A workaround is to use rsyslog
, which is available on most linux machines.
First, allow incoming udp requests by uncommenting the following lines in /etc/rsyslog.conf
:
$ModLoad imudp
$UDPServerRun 514
Edit your log4j.properties
(see the other examples on this page) to use SyslogAppender
:
log4j.rootLogger=INFO, file
# TODO: change package logtest to your package
log4j.logger.logtest=INFO, SYSLOG
# Log all infos in the given file
log4j.appender.file=org.apache.log4j.FileAppender
log4j.appender.file.file=${log.file}
log4j.appender.file.append=false
log4j.appender.file.layout=org.apache.log4j.PatternLayout
log4j.appender.file.layout.ConversionPattern=bbdata: %d{yyyy-MM-dd HH:mm:ss,SSS} %-5p %-60c %x - %m%n
# suppress the irrelevant (wrong) warnings from the netty channel handler
log4j.logger.org.jboss.netty.channel.DefaultChannelPipeline=ERROR, file
# rsyslog
# configure Syslog facility SYSLOG appender
# TODO: replace host and myTag by your own
log4j.appender.SYSLOG=org.apache.log4j.net.SyslogAppender
log4j.appender.SYSLOG.syslogHost=10.10.10.102
log4j.appender.SYSLOG.port=514
#log4j.appender.SYSLOG.appName=bbdata
log4j.appender.SYSLOG.layout=org.apache.log4j.EnhancedPatternLayout
log4j.appender.SYSLOG.layout.conversionPattern=myTag: [%p] %c:%L - %m %throwable %n
The layout is important, because rsyslog treats a newline as a new log entry.
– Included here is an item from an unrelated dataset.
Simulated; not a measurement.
{"subject": "A step of wet etching: the Si–N bond of SiCl(OH)₂–NHSiH₃, attacked in water by F⁻, with 3 further water molecules", "context": "The cluster is a free molecule that stands for one site of nitride with leftover Cl, with no lattice to hold it. The etchant is met in ammonium fluoride and buffered HF. Clusters and etchants are crossed systematically, so this needn't be a workable etch, and one step's rate isn't a film's etch rate.", "cluster_smiles": "O[Si:1](O)(Cl)[NH:2][SiH3]", "etchant_smiles": "[F-:3]", "numbered_atoms": "1 is the centre, 2 leaves it, and 3 or an atom like it attacks. Protons on N, O, S and halogens are free to move, so the names are of the starting forms.", "total_charge": -1, "method": {"search": "A learned potential (OrbMol-v2), with a correction for the solvent that we fitted to DFT, searched at random for the complexes, intermediates and saddles, with protons passing directly or by way of the other molecules. It kept only paths on which the named etchant breaks the named bond, though a water may bind the centre too, and which leave the cluster's other bonds whole. So an attack by another of the molecules, on another bond or on a capping group may be faster. Most of that search ran on a quicker network that we taught to copy the potential, which then refined the lowest. All structures are closed shells, so no path by way of radicals, or of the solid's own electrons and holes, was searched.", "structures_and_vibrations": "B3LYP-D4 in PySCF, in a C-PCM continuum of water with SMD's radii (but at least 2 Å for metals), then converged the lowest candidates, followed each saddle downhill to both its ends by relaxations in short steps, and gave the vibrations, by differences of its forces. Its basis is def2-SVP on H to F, and def2-TZVP on heavier atoms without the main groups' f functions, with diffuse functions on N, chalcogens and halogens. Every structure, vibration and energy here is from DFT or beyond. B3LYP-D4 can misjudge two unlike saddles by 30 kJ/mol against ωB97M-V, so one that it passed over may be lower in that method.", "energies": "Final energies are single points by PySCF, in the def2-TZVPD basis with density fitting, in SMD's continuum of water at 25 °C, with SMD18's radii for Br and I and at least 2 Å for each metal. Elements past Kr have def2's scalar-relativistic core potentials, and there is no other relativity, no spin–orbit coupling and no counterpoise correction. The second continuum is C-PCM, with 1.2 times the van der Waals radii (1.32 Å for H, and at least 2.4 Å for metals) and no surface tensions. The values in a vacuum are on the same structures. There most ions with two or more negative charges don't bind their last electrons, which only the basis holds in. CCSD(T) is a composite estimate of its basis limit in a vacuum, with ωB97M-V's solvation energy added: Hartree–Fock in quadruple zeta, MP2's correlation extrapolated from triple and quadruple zeta (both by PySCF), and Psi4's DLPNO-CCSD(T) less its local MP2 in triple zeta, with its normal cut-offs, but for a tight one on pairs and looser ones on triples. The bases are jun-cc-pV(n+d)Z for H, B to F and Al to Cl, cc-pwCVnZ for the d block, and aug-cc-pwCVnZ less its highest diffuse shell for the heavier p block, with core potentials from Cu on. The d block's outer cores and the heavier p block's d shells are correlated, and other cores are frozen. On 14 small reactions of ours, the local approximation was 0.014 eV (0.6% of their mean size) from canonical CCSD(T) on average, and at most 0.04 eV (3%), and bound every complex a little too weakly.", "charges_and_bond_orders": "Charges, Wiberg's bond orders (both in intrinsic atomic orbitals) and frontier levels are ωB97M-V's in SMD. Atoms are numbered by their lines in that point's own structure, and angles are in degrees.", "free_energies": "A free energy adds to each method's energy the zero-point and thermal terms of a rigid rotor and harmonic oscillator, with Grimme's free-rotor entropy for soft modes, at 1 mol/L. Each state is the lowest arrangement that was found for it, with no symmetry number or entropy of conformers, so values are for one bond. Changes of conformer and of hydrogen bonds, the moves of protons away from an intermediate's centre or within the reactants' and products' complexes, and a metal's uptake of water are all taken to be fast.", "barriers_and_rates": "The barrier is the largest rise in free energy along the path, from the separate reactants, their complex, or any intermediate that is reached before that rise's top. B3LYP-D4, with estimated thermal terms, judges which minima off the path are so reached, and in a few cases in 1,000 a near tie there changes the barrier by 10 to 40 kJ/mol. Rates are Eyring's, with no tunnelling or recrossing. The continuum is that of pure water at 25 °C at every temperature,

Above, newlines (in stacktraces for example) will be skipped. If you really want multiline/tabbed logs to work "normally", edit rsyslog.conf
and add:
$EscapeControlCharactersOnReceive off
The use of myTag:
at the beginning of the conversionPattern
is useful if you want to redirect all your logs into a specific file. To do that, edit rsyslog.conf
and add the following rule:
if $programname == 'myTag' then /var/log/my-app.log
& stop